**Problem description**
The lines wanted run from the first one below through the one with "constant C_Q [MHz]". Return them exactly.

Records drawn from a dataset:

r²SCAN predicts that CuSc2C2 (space group C2/m) ([001] axis strained uniaxially by -1%) has a distance from scandium to the furthest atom in its first coordination sphere of 2.458 Å and a strain averaged over the two transverse directions of 0.289 %.
GGA-PBEsol gives In2AlSb3 (space group Imm2) a volume per atom of 25.7 Å^3/atom.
Formula  Case  Theory  Remark  ⁶⁷Zn quadrupolar coupling constant C_Q [MHz]
amorphous form of InGaZnO₄  Zn atom (bonded to 4 O; 3.83 Å from the defect) (the higher in coupling of 2 such) at an O vacancy holding two H (charge +2; as one H on metal and a hydroxyl; the missing O was bonded to 3 In and 1 Ga; nearest metals In at 2.1 Å, In at 2.2 Å, Ga at 2.3 Å, In at 2.4 Å and Ga at 3.4 Å)  LAK on r2SCAN geometries  such values missed their lab check; a learned potential made the glass  44.0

Crystal	Space group	Method	Result	lab value
CsCl-type HfPd	-	r2SCAN	heat of formation -0.60 eV/atom	HfPd (Cmcm): formation enthalpy -134.8 kJ/mol (high-temperature mixing calorimetry at 1400 K)
CaMgIrGe2	I-4m2	r2SCAN	occupation n_5d per Ir atom 8.3; barycentre of the filled part of the Ir 5d band referenced to the Fermi energy -2.58 eV; occupation n_4s per Ge atom 1.5; barycentre of the filled part of the Ge 4s band referenced to the Fermi energy -9.08 eV; occupation n_4p per Ge atom 3.5; barycentre of the filled part of the Ge 4p band referenced to the Fermi energy -3.12 eV	-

DFT results

GGA-PBEsol run on Ga3AlSb2As2 (P3m1) finished: density of electronic states g(E) within roughly 0.2 eV on either side of the Fermi level = 0.032 states/eV per atom
PET-OMat-S (machine-learned potential) run on GaAlAsSb (R3m), ε_biax = +0.8% in the (0001) plane finished: atomic volume = 27.4 A^3/atom
GGA-PBEsol run on LiZnP (F-43m), +1% uniaxial strain along [001] finished: mass per unit volume = 3.762 g/cm3, avg. NN distance r_NN = 2.456 Å, shortest bond length from Zn to its first coordination sphere = 2.456 Å, maximum distance from Zn to its first-shell neighbors = 2.456 Å
rev-vdW-DF2 run on SnPb4SSe4 (I4mm), -1% uniaxial strain along [100] finished: computed band gap = 0.00 eV
GGA-PBE run on ordered Ga₀.₅Al₀.₅Sb (P-4m2) finished: lowest Γ-point phonon frequency excluding acoustic modes (imaginary reported as negative) = 58.97 cm-1
GGA-PBE run on Er₅Pr₃Ni₂Sn₂ (F-43m) finished: E_form = -0.39 eV atom⁻¹
GGA-PBEsol run on HfGeSi4N8 (Pm), +1.5% uniaxial strain along [010] finished: a = 7.828 Å, b = 3.057 Å, length of lattice vector c = 7.855 Å, mass per unit volume = 4.757 g/cm3, avg. NN distance r_NN = 1.764 Å, shortest bond length from Hf to its first coordination sphere = 1.955 Å
GFN1-xTB (tight binding) run on NbMo₃S₇Se (P3m1), ε_biax = -1% in the (0001) plane (remark: doubtful: it relaxed to a cell whose proportions differ from the given one's by over 8%) finished: atomic volume = 17.3 A^3/atom
GGA-PBE run on Be (P6₃/mmc), under biaxial strain of +1.6% in the (0001) plane, other dimensions fixed finished: density of electronic states g(E) within roughly 0.2 eV on either side of the Fermi level = 0.069 states/eV per atom
r²SCAN run on HfZrSiO6 (P3m1) finished: mass per unit volume = 7.360 g/cm3, avg. NN distance r_NN = 1.983 Å, a = 3.562 Å, length of lattice vector c = 8.085 Å, average of the 8 shortest interatomic distances from the Si site = 2.017 Å
rSCAN run on TaSbO₅ (Pm) finished: computed band gap = 2.19 eV
GGA-PBE run on ordered HgS₀.₅Se₀.₅ (P3m1) finished: atomic volume = 28.9 A^3/atom
PBE+D3(BJ) run on In3Al3N4P2 (P3m1) finished: E_form = -0.41 eV atom⁻¹
PET-OMAD-S+D3(BJ) (machine-learned potential) run on 4H-SiC, ε_biax = -1.2% in the (0001) plane finished: strain energy per atom = 5.537 meV/atom, average in-plane stress (tensile positive) = -7.396 GPa
GW (G0W0@PBE) run on SnGeSi₂O₈ (Cmm2) finished: computed lowest direct bandgap = 4.703 eV
GGA-PBE run on Cd₂SbBr (R-3m) finished: density of electronic states g(E) within roughly 0.2 eV on either side of the Fermi level = 0.282 states/eV per atom, average v_F = 6.879 10⁵ m/s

{"compound": "Ru-Co-Ni-Al compound Ru2CoNi2Al3", "space_group": "R3m", "system": "+3% uniaxial strain along [1-100], other dimensions held", "method": "DFT (PBEsol)", "mean distance to the closest neighbouring atom [Å]": 2.496, "smallest first-neighbour distance of ruthenium [Å]": 2.467, "d_max from Ru to its first coordination shell [Å]": 2.950}
{"compound": "W3Ti2Si2C7", "space_group": "R3m", "system": "at 3 GPa", "method": "r2SCAN meta-GGA", "(V − V0)/V0 [%]": -1.343}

**Output of the task**
r²SCAN predicts that CuSc2C2 (space group C2/m) ([001] axis strained uniaxially by -1%) has a distance from scandium to the furthest atom in its first coordination sphere of 2.458 Å and a strain averaged over the two transverse directions of 0.289 %.
GGA-PBEsol gives In2AlSb3 (space group Imm2) a volume per atom of 25.7 Å^3/atom.
Formula  Case  Theory  Remark  ⁶⁷Zn quadrupolar coupling constant C_Q [MHz]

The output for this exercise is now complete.